WHAT NEEDS TO BE DONE -> From the text on unbundling education below, list all the functions that teachers combine in the legacy education model.

TEXT SECTION ->
Unbundling Education: Separate Out the Grading Process

The theory behind outsourcing is that it enables specialization: you do one thing really well and let others do the rest.

Some of the more frustrating customer service experiences happen with entities where there's limited outsourcing and specialization. As I've written before, airlines do way too much. They market their brand and flight routes, they handle reservations and bookings, they maintain aircraft, they deal with luggage. More airlines should do as they do with their regional jet business: focus on something and outsource the rest. In the regional jet example, the big airlines handle reservations and ticketing and outsource the actual flying of planes.

City governments are another example. They try to manage parks, sewers, potholes, utilites, and more. Yes, a government entity, as the sole provider of police, fire, roads, and a few other things, will always be more diverse in scope than any sane for-profit corporation. But many governments still do too much beyond the core essentials, and are not able to do any one of these things very well.

One way to think about improving complex, ill-performing products, services, or experiences is to see whether there's a way to unbundle it and allow greater specialization. Arnold Kling applies this approach to improving higher education. Specifically, he thinks schools should separate the task of evaluating students' work from the task of teaching the concepts. Here's the background:

In the legacy education model, teachers combine coaching, feedback, and content delivery. By coaching I mean advice, guidance, and encouragement. Feedback includes formal grading as well as informal praise and criticism. Content delivery includes lectures and reading assignments.

Perhaps the key to radically changing education is to break up those functions.

SOURCE DATA ->
Q: What does rMS-RPBEl give for ScTiCu$_{4}$GeAl in P4/mmm, No. 123?
A: The cell volume per atom is 14.1 Å³ per atom.

Q: What does PBEsol give for Ba2MgH6 in P-3m1?
A: The cell volume per atom is 13.5 Å³ per atom.

Q: What does r²SCAN+D3(BJ) give for intermetallic Ti$_{2}$MoNbRu$_{4}$ in P4/mmm, No. 123?
A: The cell volume per atom is 14.7 Å³ per atom.

Q: What does r²SCAN give for ordered W$_{0.5}$Mo$_{0.5}$Ru in Pmmm, No. 47?
A: The cell volume per atom is 14.7 Å³ per atom.

Q: What does HSE06 give for antiperovskite La$_{3}$AlC?
A: The cell volume per atom is 28.5 Å³ per atom.

Task: estimate the r²SCAN result for ordered Mg$_{0.4}$Zn$_{0.2}$Cd$_{0.4}$S$_{0.4}$Te$_{0.6}$ in Cm, No. 8.
Answer: cell volume per atom 28.7 Å³ per atom

Task: estimate the LDA result for YIrP$_{2}$ (yttrium iridium phosphide) in I$\bar{4}$m2, No. 119.
Answer: cell volume per atom 17.5 Å³ per atom

Task: estimate the PET-OMAD-S (machine-learned potential) result for AgCuAl$_{2}$O$_{4}$ (silver copper aluminum oxide) in P$\bar{6}$m2, No. 187 (-1% isotropic strain within the (0001) plane).
Answer: cell volume per atom 10.3 Å³ per atom

Q: What does PBEsol give for YNbSe$_{4}$ (yttrium niobium selenide) in C2/c, No. 15 (-1% isotropic strain within the (010) plane)?
A: The cell volume per atom is 23.6 Å³ per atom.

Task: estimate the PBEsol result for YAlIn$_{2}$F$_{8}$ (yttrium aluminum indium fluoride) in P$\bar{1}$, No. 2.
Answer: cell volume per atom 15.7 Å³ per atom

Task: estimate the PBEsol result for BaCd$_{2}$Sb (barium cadmium antimonide) in P4mm, No. 99.
Answer: cell volume per atom 31.3 Å³ per atom

Q: What does r²SCAN+rVV10 give for ordered Sn$_{0.375}$Ge$_{0.25}$Si$_{0.375}$ in P3m1, No. 156?
A: The cell volume per atom is 25.7 Å³ per atom.

Q: What does LAK give for RuTe$_{2}$ (ruthenium telluride) in Pa$\bar{3}$, No. 205 (P = 1 GPa)?
A: The cell volume per atom is 23.3 Å³ per atom.
Experimentally, RuTe2 (Pa-3) at ambient pressure has a volume of 21.75 Å³/atom (diffraction).

Task: estimate the PET-OMat-S (machine-learned potential) result for BaCaCuGe (barium calcium copper germanide) in R3m, No. 160.
Answer: cell volume per atom 32.5 Å³ per atom

Q: What does PET-OMat-S (machine-learned potential) give for BaSr3Ag4Sb4 in C2/m?
A: The cell volume per atom is 30.0 Å³ per atom.

Q: What does MACE-MPA-0+D3(BJ) (machine-learned potential) give for SiO$_{2}$ in I$\bar{4}$, No. 82?
A: The cell volume per atom is 15.8 Å³ per atom.
As measured, SiO2 (P3121) has a volume of 12.58 Å³/atom (diffraction).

PROBLEM SOLUTION -> Coaching, feedback, and content delivery.